A survey of attorneys and immigrant advocacy groups indicates that arrests of undocumented immigrants inside New Jersey courthouses have spiked since President Trump took office.
The survey, released by the immigration nonprofit Make The Road New Jersey, showed that most legal and social service providers who work with immigrants reported having clients who were were scared to attend criminal court due to fear of immigration agents stalking the courthouses — even going so far as to avoid pursuing orders of protection against abusive partners. The report also showed that 56 percent had clients who were afraid to be witnesses in criminal cases.
Immigration and Customs Enforcement (ICE) claims its agents go to courthouses only after options are exhausted. In a statement a spokesperson said since courthouse visitors are screened for weapons, arrests inside such facilities are safer for everyone. The spokesperson added that the rise of so-called sanctuary cities — where undocumented immigrants charged with low-level crimes are not transferred to immigration authorities — necessitate taking action in courthouses to enforce immigration law.

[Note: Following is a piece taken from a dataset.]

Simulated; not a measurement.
{"formula": "NaGaCl4", "space_group": "P2_12_12_1", "property": "Bader charges", "method": {"name": "r²SCAN+rVV10, with Bader's analysis of the density", "program": "our DFT code", "known_error": "In our tests on over 100 crystals, our DFT code's and VASP's mean charges of an element differed by 0.01 e in the median, and by about 0.3 e at most, in perchlorates, where our DFT code's match a calculation with all the electrons."}, "notes": ["A Bader charge is not an oxidation state: in a salt it's usually smaller, and in an alloy it also counts how the atoms share the space.", "Our own script averages the atoms' charges, and gives any maximum of the density on a bond between two like atoms of a non-metal or metalloid to those atoms.", "The remaining notes are on the crystal's structure and ground state.", "The gap of a halide in r²SCAN+rVV10 is typically 25 to 35% too narrow, by our tests."], "structure": {"cell": {"a": 6.125, "b": 9.675, "c": 10.06}, "sites": [["Na", "4a", 0.0594, 0.0373, 0.3684], ["Ga", "4a", 0.0339, 0.7369, 0.7128], ["Cl", "4a", 0.1371, 0.5586, 0.5966], ["Cl", "4a", 0.1722, 0.7293, 0.913], ["Cl", "4a", 0.1751, 0.9246, 0.6245], ["Cl", "4a", 0.1769, 0.7568, 0.2844]], "relaxed_in": "r²SCAN+rVV10", "starting_structure": "a calculated one from the Materials Project"}, "values": {"mean_charges_e": {"Na": 0.9, "Ga": 1.66, "Cl": -0.64}, "mean_basin_volumes_Å3": {"Na": 9.9, "Ga": 10.5, "Cl": 31.8}}, "ground_state": {"method": "r²SCAN+rVV10", "program": "our DFT code", "energy_above_hull_meV_per_atom": 0, "magnetic_order": "none"}, "run_times": {"this_property": ["Our DFT code, r²SCAN+rVV10 single point with Bader charges (24 atoms, 72 k-points): 19 s on 16 vCPUs (AMD EPYC)."]}}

Last year, New Jersey Supreme Court Chief Justice Stuart Rabner sent a letter to the Department of Homeland Security, saying that courthouses should be considered "sensitive locations," since immigration agents' presence in courthouses means criminal witnesses, victims and defendants may not show up to testify in cases.
But ICE does not consider courthouses sensitive locations, even as their activity there has drawn criticism in New York and around the country.
Court dockets include names of people charged with crimes, testifying in trials or petitioning the court in civil matters. Those names can readily be checked with ICE databases. Then, when immigrants show up to court and identify themselves to judges, an ICE agent in the courtroom can easily identify them.
Attorney Lauren Herman with Make The Road New Jersey said plain-clothes agents are arresting undocumented people who are in court for all sorts of reasons. She relayed the story of an undocumented married couple with two American citizen children. Though charges were ultimately dropped, both were arrested in a domestic violence incident. On their walk home from one of several court appearances, immigration agents arrested them. The husband is now back in his native Mexico.
Stories like these have made immigrants less likely to show up at court, Herman said.
"We absolutely see people who are just too afraid, they don't think they’re going to get the protection they need, and they think they’re going to be arrested and detained and deported," she said. "So whether they need to file a wage theft complaint, whether they’re getting a restraining order for domestic violence, if they’re trying to collect child support, or if they’re going to municipal court for traffic tickets, people call us to say, 'Is it safe for me to go to court? I'm really terrified.'"
Attorney Michael Noriega said he was in court to represent a client charged with driving under the influence when he noticed a man in the courtroom with a plaid shirt "and a suspicious looking bulge toward the back of his hip." After another hearing at a later date, that same man popped out of an SUV outside the courthouse as he and his client were leaving. His client — who had just pleaded guilty to the DUI — was detained. The DUI had jeopardized his status as a recipient of the Deferred Action for Childhood Arrivals immigration program. He has since been released.
Noriega said this exemplifies how the Trump Administration is wasting resources and terrorizing communities as it goes after the kinds of immigrants who had never before been in the cross-hairs. "It's who they're targeting in the courthouse — it seems to me the targets are the sort of low-hanging fruit," Noriega said.